Sir John Lavery
One of 'the Glasgow Boys', John Lavery was born in Belfast in 1856. His father was an unsuccessful publican. After the family moved to Glasgow, he was apprenticed to a photographer. His experience here was to prove useful in his busy portrait practice later. He had his first art classes at the Haldane Academy in Glasgow and from there he went to London although he failed to gain entry to the Royal Academy. In 1881 he attended the Académie Julian in Paris where he was taught by Bourguereau although there is little evidence of this in his art. A visit to Grez in 1884 led to his acquaintance with Frank O'Meara and other member's of the artists' colony there. Under their influence, Lavery abandoned his studies of nudes à la Bourguereau and looked to artists like Bastien-Lepage instead. Although influenced by Lepage, Lavery was more interested in scenes of leisure and luxury 'en plein air' than in the working lives of the French peasants. In this he was more in tune with the Impressionists but Lavery's palette is darker in tone than theirs and eschews their brilliance. He was also more interested in formal composition than the Impressionists although he did submit himself to the more decorative approach of Whistler after his returned to London in the 1890s.
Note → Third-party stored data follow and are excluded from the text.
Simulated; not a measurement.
{"material": "amorphous Ta₀.₉Al₀.₁O₂.₄ on Ge", "family": "amorphous insulators on silicon, germanium and other cubic channels", "design": {"channel": "Ge", "host": "Ta", "guest": "Al", "share": 0.1, "nitrogen": 0}, "what": "one periodic stack of amorphous Ta₀.₉Al₀.₁O₂.₄ and Ge(001), with two interfaces", "formula": "Al4Ta32Ge88O102", "method": "A stack is periodic, with two abrupt interfaces on Ge(001), and has no native oxide, interlayer, hydrogen or fixed charge. The insulator has just enough extra anions to take the electrons of the faces' cut bonds. The insulator was melted and quenched between the faces by the learned potential PET-MAD, with every mass set to 25 u, under restraints that keep the channel whole, its back bonds free of anions, the anions apart and the film unpolarised. Then r²SCAN relaxed it for up to about eight steps at one k-point, with the channel's inner planes held, and lined up the two sides by the potentials at their atoms. The insulator's edges are medians over 6 cells of the glass alone, which PET-MAD quenched and r²SCAN relaxed. They are from PBE0 with 1/ε∞ of exact exchange, in one snapshot of PET-MAD's zero-point and 300 K vibrations. The channel's edges are HSE06's at r²SCAN's lattice, with the valence edge raised as spin–orbit coupling raises r²SCAN's. The code is our DFT code, but for the channel's lattice and spin–orbit shift and the glass's ε∞, which are VASP's.", "check_against_measurements": {"summary": "This method failed its check, against internal photoemission from one group on 12 channels and photoemission from seven groups on silicon. Between channels, a change in the insulator's conduction edge over the channel's valence edge was 0.68 eV off (root mean square), where 0.5 was allowed and predicting no change gives 0.70. A change of insulator was 0.69 eV off for electrons, against 0.64, and 0.87 for holes, against 0.92. Without silica, both were about twice as far off as predicting no change. Against internal photoemission, the conduction edges of insulators other than silica lay 0.5 eV too low on silicon, on average, and 0.5 eV too high on germanium. Barriers for holes were 0.7 eV too high on average, and Al₂O₃'s and HfO₂'s on silicon 0.9 to 2.3 eV too high. Nine of the alloy channels weren't compared, SiGe among them. The channel's gap, which the barrier for electrons subtracts, is unchecked, as are the density, the permittivity and the bonds.", "properties": {}}, "caveats": ["The potential feels no long-range field, and it sets where the ions near the interface end up, and so the interface's dipole. Melting eight pairs again in r²SCAN moved their mean barriers by up to 0.7 eV, and the standard errors leave that out.", "A stack has a gap if r²SCAN gives it over 0.3 eV at its one k-point. The others are averaged in, and the mean is unsound if they are the majority.", "By our own rule, a cell is partly crystallised if its cations' strongest Bragg peak is over half a perfect crystal's. Glassy ones have 0.15 to 0.4 of it, and some lie between.", "The hybrid's gaps of these glasses can miss those of real films by about 2 eV either way. Silica's is 9.9 eV against a measured 8.9 (Afanas'ev and Stesmans, 2000)."], "this_stack": {"electron_barrier_ev": 1.953, "hole_barrier_ev": 3.174, "r2scan_gap_at_one_k_point_ev": 0.93}, "mean_of_all_stacks": {"electron_barrier_ev": 1.615, "hole_barrier_ev": 3.513, "percent_with_a_gap": 90.0}, "partly_crystallised": false, "strongest_bragg_peak_of_the_cations": 0.203, "mean_atom_of_the_channel_faces": {"bonds_to_insulator_anions": 2.0, "bonds_to_insulator_cations": 0.0, "bonds_along_the_face": 0.0, "share_with_under_four_bonds": 0.0}, "largest_force_left_ev_angstrom": 0.116, "quench_ps": 13.8, 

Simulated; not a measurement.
{"formula": "Mg2ZnS3", "space_group": "Cc", "property": "piezoelectric response", "method": {"name": "r²SCAN, from the Berry phases and stresses of strained cells, the Born charges and the vibrations at Γ, at 0 K", "program": "dft", "known_error": "In our tests of r²SCAN on three crystals like wurtzite, d₃₃ was 2 to 20% from the measured one, and a soft crystal's coefficients, or those whose electrons' and atoms' parts largely cancel, can be much further off."}, "notes": ["The coefficients are the independent ones of one domain, in Voigt's notation, with x along a and y in the plane of a and b. e is for a held strain, and d for a free crystal.", "The remaining notes are on the crystal's structure and ground state.", "The gap in r²SCAN is typically 20 to 30% too narrow, by our tests."], "values": {"largest_longitudinal_e_C_per_m2": 0.3, "largest_longitudinal_d_pC_per_N": 4.2, "largest_shear_d_pC_per_N": 7.6, "size_of_hydrostatic_d_pC_per_N": 0.0, "largest_longitudinal_g_mV_m_per_N": 66.3, "largest_thickness_coupling_k2_percent": 1.3, "largest_shear_thickness_coupling_k2_percent": 3.0, "largest_clamped_film_e31f_C_per_m2": 0.27, "largest_harvesting_figure_GPa": 1.2, "e_C_per_m2": {"e11": 0.21, "e12": -0.22, "e13": 0.01, "e15": 0.15, "e24": 0.14, "e26": -0.21, "e31": 0.15, "e32": 0.16, "e33": -0.3, "e35": -0.01}, "d_pC_per_N": {"d11": 3.0, "d12": -3.2, "d13": 0.2, "d15": 3.9, "d24": 3.6, "d26": -6.0, "d31": 2.1, "d32": 2.2, "d33": -4.2, "d35": -0.4}, "elastic_constants_GPa": {"C11": 106, "C12": 49.3, "C13": 41.2, "C22": 106, "C23": 42.4, "C33": 113, "C44": 21.9, "C55": 21.0, "C66": 28.6, "C15": 10.9, "C25": -10.2, "C35": -0.3, "C46": -10.5}}, "structure": {"cell": {"a": 6.821, "b": 11.833, "c": 6.811, "beta": 109.32}, "sites": [["Mg", "4a", 0, 0.0836, 0], ["Mg", "4a", 0.001, 0.2529, 0.5003], ["Zn", "4a", 0.0017, 0.4187, 0.0016], ["S", "4a", 0.3662, 0.4156, 0.1202], ["S", "4a", 0.3795, 0.2439, 0.6211], ["S", "4a", 0.3816, 0.0777, 0.1346]], "relaxed_in": "r²SCAN", "starting_structure": "a calculated one from the Alexandria database"}, "ground_state": {"method": "r²SCAN", "program": "dft", "energy_above_hull_meV_per_atom": 31, "magnetic_order": "none"}, "notes_on_the_results": {"notes": ["The longitudinal e is largest in size along (x, y, z) = (0.00, 0.00, 1.00), at −0.30 C/m². Of that, +0.56 comes from the electrons with the atoms held, and −0.86 from the atoms' shifts.", "A plate's most nearly longitudinal thickness vibration has a coupling k² of up to 1.3%, with the plate's normal along (x, y, z) = (0.01, 0.00, 1.00). Along it, the static permittivity with the cell held is 7.0, and the stiffness against stretching is 113 GPa. A shear thickness vibration's k² is up to 3.0%, with the normal along (x, y, z) = (−0.28, 0.50, 0.82). Its motion is along (x, y, z) = (−0.40, 0.71, −0.58), with an e of 0.26 C/m² in size and a stiffness at zero field of 35.5 GPa. The static permittivity along that normal is 7.0.", "In a film that its substrate holds in the plane, the transverse coefficient e₃₁,f, which is the charge on its faces for a stretch in the plane, is up to 0.27 C/m² in size, with the film's normal along (x, y, z) = (−0.82, 0.00, 0.57). With that normal, e₃₁,f is +0.27 C/m² for a stretch along (x, y, z) = (0.00, 1.00, 0.00), against −0.26 for one across that. Of the +0.27, −0.48 comes from the electrons with the atoms held, and +0.75 from the atoms' shifts. The harvesting figure e₃₁,f²/ε is up to 1.2 GPa, with the normal along (x, y, z) = (−0.82, 0.00, 0.57), where the film's relative permittivity is 7.0.", "In size, the largest longitudinal d is 4.2 pC/N, along (x, y, z) = (0.01, 0.00, 1.00). The largest voltage coefficient g of a plate with electrodes on its faces, which is d over the free crystal's permittivity, both along its normal, is 66.3 mV m/N, along (x, y, z) = (0.01, 0.00, 1.00). The largest shear coefficient of any cut is 7.6 pC/N in size, with the field along (x, y, z) = (−0.82, 0.00, 0.58), and the shear in the plane normal to the field. The hydrostatic coefficient, which is the polarisation that an equal pressure on all sides gives, is 0.0 pC/N in size."]}, "run_times": {"this_property": ["r²SCAN DFPT Γ-point phonons, permittivity and Born charges with their ground state (12 atoms, 36 k-points, 36-point k-mesh for the density and further k-points of its own for the field's response): 44 s on 16 vCPUs (AMD EPYC).", "r²SCAN single point with Berry-phase polarisation, 9 runs (12 atoms, 4×4×4 k-mesh): 17 to 43 s each on 4 vCPUs (AMD EPYC), summing to 4.0 min.", "Together these used 28 vCPU-minutes."]}}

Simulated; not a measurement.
{"material": "Pnma Ru₂Si(001) on I4/mmm Th₂N₂Te(102)", "family": "metals on semiconductors and insulators", "design": {"substrate": "Th2N2Te", "film": "Ru2Si", "fit": 1}, "method": "One abrupt interface between two stoichiometric slabs in vacuum, at 0 K, with the film strained to the substrate. Indices are on the axes of each space group's standard setting. Each crystal was relaxed beforehand in r²SCAN+rVV10 in VASP. The learned potential PET-MAD ranked its faces and endings, and with D3 chose the arrangement, and but for magnetic metals and some other magnets set the film's thinning and inner displacements and each slab's far face, which DFT holds as they are. r²SCAN+rVV10 in our DFT code (PAW, 480 eV, dipole correction) relaxed up to 6 Å on each side of the interface, and the same atoms of each slab alone, for up to three pairs of endings. The values are those of the pair with the highest work of separation less the cost of its two cuts, which is the potential's less what the bare slabs gain in DFT. Band edges are those of the unstrained bulk crystals in HSE06, plus any spin–orbit shift from r²SCAN in VASP, lined up by the atoms' potentials in each slab's middle, and followed to the interface along any field there.", "check_against_measurements": {"summary": "The barriers were compared with published measurements on 249 pairs, whatever face was measured and with a pair's two barriers related by its measured gap, and were 0.45 eV off for electrons and 0.53 for holes (root mean square), with the largest misses on wide gaps. Their differences between two substrates under one metal beat predicting none, though for electrons only narrowly without the gaps of over 5 eV, but those between two metals on one substrate didn't: they were 0.44 eV off against 0.38, though 70% of those measured at 0.2 eV or more had the right sign. The works were compared with those of 62 pairs, mostly from liquid drops on ceramics or glass and then raised by 28% (the median by which the solid metals' calculated surface energies exceed their liquids' measured surface tensions), and were 0.76 J/m² too high on average, most of all on nitrides, SiC and diamond, and their differences were worse than predicting none (1.04 against 0.54 J/m²). The dipole is unchecked. Where two metals' barriers were calculated to differ by 0.65 eV or more, the measured difference was typically a third of that, so a ranking of metals is the calculation's, and may not hold in real contacts. The 25 electron barriers that were calculated at 0.6 eV or less, with 1.5 eV or more for holes, were 0.5 eV too low on average. About a fifth of the library was added after this comparison: most of its magnets, ordered alloys and semimetals, every crystal of over 24 atoms, and those with Pr, Nd or a noble gas. Eleven electron barriers with those metals, seven of them Cr's, were then 0.77 eV off, or 0.43 without Cr on BN, which was 2.2 eV too low. Three more were stopped unfinished.", "properties": {"electron barrier": {"bar": "missed, with an error in a change of substrate of 0.63 eV, against a bar of 0.40 and 1.31 for predicting no change", "least_change_taken_as_resolved": "0.65 eV"}, "hole barrier": {"bar": "missed, with an error in a change of substrate of 0.80 eV, against a bar of 0.40 and 1.71 for predicting no change", "least_change_taken_as_resolved": "0.8 eV"}}, "failed": {"a barrier's change between two metals on one substrate": "an error of 0.44 eV, against a bar of 0.40 and 0.38 for predicting no change", "work of separation": "an error in a change of 1.04 J/m², against a bar of 0.45 and 0.54 for predicting no change"}}, "known_limit": "Against measurements of liquid metals on crystals with a gap, this method's works of separation did worse than predicting no change. They are those of ideal, clean faces, and can be many times the measured ones, above all on diamond, SiC and nitrides. Our DFT code often warns that a k-mesh, which is shifted off Γ, lacks the crystal's symmetry. For 107 bulk crystals with that warning, the HSE06 gaps were within 0.1 eV of VASP's. Its effect on the slabs is untested.", "warnings": ["Nothing tests how far the two crystals would react in time, or whether this interface could be grown. Other faces, endings or oxygen contents can give very different values."], "caution": "Some of these results are doubtful; see the notes after them.", "substrate": {"formula": "Th2N2Te", "space_group": "I4/mmm", "lattice_lengths_A": [4.096, 4.096, 13.086], "face": "(102)", "cells_in_the_ending": 1, "outer_planes_before_relaxing": "Th, N₂Te at 0.6 Å, Th at 1.2 Å, Th at 1.7 Å", "on_the_relaxed_bare_face": "each element's outermost atom lies at a depth of 0.0 Å for Th, 0.4 Å for N and 0.5 Å for Te", "hse06_gap_eV": 2.05, "r2scan_rvv10_gap_without_spin_orbit_coupling_eV": 1.98, "spin_orbit_coupling_included": true, "bare_ionisation_energy_eV": 3.8, "bare_electron_affinity_eV": 1.75}, "film": {"formula": "Ru2Si", "space_group": "Pnma", "lattice_lengths_A": [5.26, 4.004, 7.383], "face": "(001)", "cells_in_the_ending": 1, "outer_planes_before_relaxing": "RuSi, Ru at 1.1 Å, Ru at 1.6 Å, RuSi at 2.6 Å", "on_the_relaxed_bare_face": "each element's outermost atom lies at a depth of 0.0 Å for Ru and 0.1 Å for Si", "note": "The lattice lengths are the unstrained crystal's, and the bare levels the strained film's.", "bare_work_function_eV": 4.74}, "fit": "3 cells of Ru₂Si(001) on 1 of Th₂N₂Te(102), with [010] along [010], in 63.2 Å² and 127 atoms; the film is strained by +2.3% and −2.2% in the plane and +0.0% along its normal", "values": {"electron_barrier_eV": 0.77, "hole_barrier_eV": 1.27, "work_of_separation_J_per_m2": 1.68, "shortest_distance_across_A": 1.77, "interface_dipole_eV": 2.22}, "standard_errors": {}, "definitions": {"electron_barrier_eV": "The substrate's conduction edge less the Fermi level.", "hole_barrier_eV": "The Fermi level less the substrate's valence edge.", "work_of_separation_J_per_m2": "The energy to part the interface into two relaxed slabs, with the film still strained.", "shortest_distance_across_A": "The shortest distance between an atom of the substrate and one of the film.", "interface_dipole_eV": "How far joining raises the film's levels against the substrate's, from where a common vacuum level puts them."}, "search": ["the learned potential PET-MAD, with D3's dispersion, relaxed 32 placings, and has a work of separation of 1.94 J/m² for this one", "Th₂N₂Te ends, before relaxing and in one cell of its face, in Th, N₂Te at 0.6 Å, Th at 1.2 Å, Th at 1.7 Å", "Ru₂Si ends, before relaxing and in one cell of its face, in RuSi, Ru at 1.1 Å, Ru at 1.6 Å, RuSi at 2.6 Å"], "other_endings": [], "bonding": "shortest distance across 1.77 Å (Si–N, the film's atom first); contacts within 1.17 times their covalent radii and 0.7 Å of both atoms' shortest: Si–N 1.6 per nm² at 1.77 Å, Ru–N 1.6 per nm² at 2.01 Å, Ru–Te 4.7 per nm² at 2.66–2.84 Å, Ru–Th 6.3 per nm² at 2.75–3.71 Å, Si–Th 4.7 per nm² at 3.20–3.61 Å", "structure": {"cell_A": [[4.096, 0.0, 0.0], [0.0, 15.439, 0.0], [0.0, 0.0, 46.08]], "symbols": "Th N N Te Th Th N N Te Th Th N N Te Th Th N N Te Th Th N N Te Th Th N N Te Th Th N N Te Th Th N N Te Th Th N N Te Th Th N N Te Th Th N N Te Th Ru Si Ru Ru Si Ru Ru Si Ru Ru Si Ru Ru Si Ru Ru Si Ru Ru Si Ru Ru Si Ru Ru Si Ru Ru Si Ru Ru Si Ru Ru Si Ru Ru Si Ru Ru Si Ru Ru Si Ru Ru Si Ru Ru Si Ru Ru Si Ru Ru Si Ru Ru Si Ru Ru Si Ru Ru Si Ru Ru Si Ru Ru Si Ru", "substrate_atoms": 55, "positions_from_the_learned_potential_A": [[2.05, 13.4, 6.59], [4.09, 6.87, 7.1], [4.09, 14.29, 6.91], [0.01, 10.72, 7.05], [2.04, 7.75, 7.62], [4.09, 4.82, 8.27], [2.05, 13.56, 8.75], [2.04, 5.8, 8.81], [2.05, 2.02, 8.79], [4.09, 14.58, 9.25], [2.04, 11.52, 9.96], [4.1, 4.81, 10.53], [4.1, 12.55, 10.51], [0.01, 8.65, 10.49], [2.04, 5.76, 11.17], [4.09, 2.73, 11.66], [2.05, 11.47, 12.24], [2.05, 3.75, 12.24], [2.05, 15.33, 12.24], [0.0, 12.43, 12.85], [2.05, 9.41, 13.37], [0.0, 2.66, 13.98], [0.0, 10.38, 13.98], [4.1, 6.52, 13.98], [2.05, 3.63, 14.58], [0.0, 0.61, 15.11], [2.05, 9.29, 15.72], [2.05, 1.57, 15.72], [2.05, 13.15, 15.72], [4.1, 10.26, 16.32], [2.05, 7.24, 16.85], [4.1, 0.49, 17.45], [4.1, 8.21, 17.45], [0.0, 4.35, 17.45], [2.05, 1.45, 18.06], [0.0, 13.87, 18.58], [2.05, 7.12, 19.19], [2.05, 14.84, 19.19], [2.05, 10.98, 19.19], [4.09, 8.12, 19.73], [2.04, 5.16, 20.48], [0.0, 13.71, 20.91], [4.1, 6.23, 21.03], [0.01, 2.32, 20.9], [2.05, 14.77, 21.44], [0.0, 11.77, 22.26], [2.05, 5.12, 22.78], [2.05, 12.75, 22.66], [2.06, 8.96, 23.85], [4.1, 6.13, 23.4], [2.05, 3.1, 24.01], [0.01, 12.12, 24.63], [4.1, 3.99, 24.27], [0.01, 0.34, 23.89], [2.05, 13.26, 24.92], [2.05, 6.56, 39.49], [2.05, 9.03, 39.43], [0.01, 5.48, 38.77], [0.0, 8.15, 38.3], [2.05, 7.07, 37.24], [2.05, 9.73, 37.1], [0.0, 6.3, 36.21], [0.01, 9.01, 35.95], [2.05, 7.95, 35.03], [2.05, 10.52, 34.51], [0.01, 6.48, 33.66], [0.0, 8.89, 33.45], [2.05, 7.18, 32.45], [2.05, 9.59, 32.23], [0.0, 5.55, 31.38], [0.0, 8.15, 30.79], [2.05, 7.09, 29.92], [2.05, 9.73, 29.68], [0.01, 6.29, 28.78], [0.01, 9.08, 28.33], [2.05, 7.95, 27.57], [2.05, 10.48, 27.04], [0.01, 6.79, 26.49], [0.01, 8.94, 25.74], [2.05, 1.41, 39.49], [2.05, 3.88, 39.43], [0.01, 0.34, 38.77], [0.0, 3.01, 38.3], [2.05, 1.92, 37.24], [2.05, 4.59, 37.1], [0.0, 1.16, 36.21], [0.01, 3.87, 35.95], [2.05, 2.8, 35.03], [2.05, 5.37, 34.51], [0.01, 1.34, 33.66], [0.0, 3.75, 33.45], [2.05, 2.03, 32.45], [2.05, 4.44, 32.23], [0.0, 0.41, 31.38], [0.0, 2.99, 30.89], [2.05, 1.93, 29.99], [2.05, 4.66, 29.73], [0.0, 1.18, 28.87], [0.01, 3.86, 28.72], [2.05, 2.85, 27.65], [2.05, 5.46, 27.1], [0.0, 1.96, 26.66], [0.01, 4.3, 26.27], [2.05, 11.7, 39.49], [2.05, 14.18, 39.43], [0.01, 10.63, 38.77], [0.0, 13.3, 38.3], [2.05, 12.22, 37.24], [2.05, 14.88, 37.1], [0.0, 11.45, 36.21], [0.01, 14.16, 35.95], [2.05, 13.09, 35.03], [2.05, 0.22, 34.51], [0.01, 11.63, 33.66], [0.0, 14.04, 33.45], [2.05, 12.33, 32.45], [2.05, 14.73, 32.23], [0.0, 10.7, 31.38], [0.0, 13.25, 30.86], [2.05, 12.13, 29.97], [2.05, 14.94, 29.77], [0.0, 11.48, 28.71], [0.01, 14.08, 28.66], [2.05, 13.11, 27.68], [2.05, 0.39, 27.28], [0.01, 11.33, 26.21], [4.1, 15.0, 26.44]], "relaxed_positions_A": [[2.05, 13.4, 6.59], [4.09, 6.87, 7.1], [4.09, 14.29, 6.91], [0.01, 10.72, 7.05], [2.04, 7.75, 7.62], [4.09, 4.82, 8.27], [2.05, 13.56, 8.75], [2.04, 5.8, 8.81], [2.05, 2.02, 8.79], [4.09, 14.58, 9.25], [2.04, 11.52, 9.96], [4.1, 4.81, 10.53], [4.1, 12.55, 10.51], [0.01, 8.65, 10.49], [2.04, 5.76, 11.17], [4.09, 2.73, 11.66], [2.05, 11.47, 12.24], [2.05, 3.75, 12.24], [2.05, 15.33, 12.24], [0.0, 12.43, 12.85], [2.05, 9.41, 13.37], [0.0, 2.66, 13.98], [0.0, 10.38, 13.98], [4.1, 6.52, 13.98], [2.05, 3.63, 14.58], [0.0, 0.61, 15.11], [2.05, 9.29, 15.72], [2.05, 1.57, 15.72], [2.05, 13.15, 15.72], [4.1, 10.26, 16.32], [2.05, 7.24, 16.85], [4.1, 0.49, 17.45], [4.1, 8.21, 17.45], [0.0, 4.35, 17.45], [2.05, 1.45, 18.06], [0.0, 13.87, 18.58], [2.05, 7.12, 19.19], [2.05, 14.84, 19.19], [2.05, 10.98, 19.19], [4.1, 8.13, 19.74], [2.05, 5.14, 20.46], [0.0, 13.69, 20.91], [4.1, 6.21, 21.02], [0.0, 2.31, 20.88], [2.05, 14.73, 21.46], [0.0, 11.76, 22.32], [2.05, 5.12, 22.78], [2.05, 12.73, 22.69], [2.05, 8.99, 23.92], [4.1, 6.14, 23.41], [2.05, 3.1, 23.97], [0.0, 12.1, 24.68], [4.1, 4.01, 24.31], [0.0, 0.3, 23.92], [2.05, 13.3, 24.97], [2.05, 6.55, 39.57], [2.05, 9.03, 39.51], [0.0, 5.48, 38.85], [0.0, 8.15, 38.38], [2.05, 7.07, 37.32], [2.05, 9.73, 37.18], [0.0, 6.3, 36.29], [0.0, 9.01, 36.03], [2.05, 7.94, 35.11], [2.05, 10.51, 34.59], [0.0, 6.48, 33.74], [-0.0, 8.89, 33.53], [2.05, 7.18, 32.53], [2.05, 9.58, 32.31], [0.0, 5.55, 31.46], [0.0, 8.12, 30.88], [2.05, 7.09, 30.01], [2.05, 9.76, 29.73], [0.0, 6.28, 28.85], [0.0, 9.05, 28.51], [2.05, 7.95, 27.68], [2.05, 10.44, 27.09], [0.0, 6.77, 26.54], [0.0, 8.95, 25.89], [2.05, 1.41, 39.57], [2.05, 3.88, 39.51], [0.0, 0.33, 38.85], [0.0, 3.0, 38.38], [2.05, 1.92, 37.32], [2.05, 4.58, 37.18], [0.0, 1.15, 36.29], [0.0, 3.86, 36.03], [2.05, 2.8, 35.11], [2.05, 5.37, 34.59], [0.0, 1.33, 33.74], [-0.0, 3.74, 33.53], [2.05, 2.03, 32.53], [2.05, 4.44, 32.31], [0.0, 0.4, 31.46], [0.0, 2.98, 30.99], [2.05, 1.96, 30.05], [2.05, 4.64, 29.79], [0.0, 1.21, 28.96], [0.0, 3.83, 28.77], [2.05, 2.84, 27.68], [2.05, 5.46, 27.27], [0.0, 1.96, 26.72], [0.0, 4.33, 26.3], [2.05, 11.7, 39.57], [2.05, 14.17, 39.51], [0.0, 10.63, 38.85], [0.0, 13.3, 38.38], [2.05, 12.21, 37.32], [2.05, 14.87, 37.18], [0.0, 11.45, 36.29], [0.0, 14.16, 36.03], [2.05, 13.09, 35.11], [2.05, 0.22, 34.59], [0.0, 11.63, 33.74], [-0.0, 14.03, 33.53], [2.05, 12.32, 32.53], [2.05, 14.73, 32.31], [0.0, 10.7, 31.46], [0.0, 13.24, 30.93], [2.05, 12.18, 30.02], [2.05, 14.94, 29.82], [0.0, 11.49, 28.79], [0.0, 14.09, 28.7], [2.05, 13.09, 27.71], [2.05, 0.35, 27.42], [0.0, 11.38, 26.29], [4.1, 15.05, 26.48]], "largest_force_eV_per_A": 0.091}, "notes_on_the_results": {"warnings": ["The joined cell has rearranged, moving an atom of Te in Th₂N₂Te by 1.3 Å, and another search could end elsewhere."]}, "run_times": ["structure search with the learned potential PET-MAD and D3 (127 atoms): 161 s on 16 vCPUs (Intel Xeon).", "r²SCAN+rVV10 potentials and edges of a bulk crystal in our DFT code (5 atoms): 4 s on 16 vCPUs (AMD EPYC).", "HSE06 band edges of a bulk crystal in our DFT code (5 atoms): 9 s on 16 vCPUs (AMD EPYC).", "r²SCAN+rVV10 relaxation of a slab in our DFT code, 3 runs (55 to 127 atoms): 106 to 770 s each on 16 vCPUs (AMD EPYC, Intel Xeon).", "r²SCAN+rVV10 single point of a slab in our DFT code, 3 runs (55 to 127 atoms): 65 to 296 s each on 16 vCPUs (AMD EPYC, Intel Xeon)."]}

Lavery always wanted to be a portrait painter although his earliest successes were with landscapes, picking up prizes at the Paris Salon for such pictures as 'The Tennis Party'. When Queen Victoria sat for him, however, his success as a fashionable portraitist was assured. He bought a house in Tangiers in the early years of the 20th century and wintered there, returning to paint society and political portraits in England and Ireland and continuing to visit France and the Continent. His marriage to Hazel Trudeau in 1910 confirmed his place at the centre of Edwardian society. In 1917 he was appointed Official War Artist to the Royal Navy and was knighted the following year. He visited Ireland frequently during the 1920s recording important moments in the history of the new state and the faces of some of those most prominent in its evolution and subsequent administration. He came to live in Ireland after his wife's death and died in Co. Kilkenny in 1941.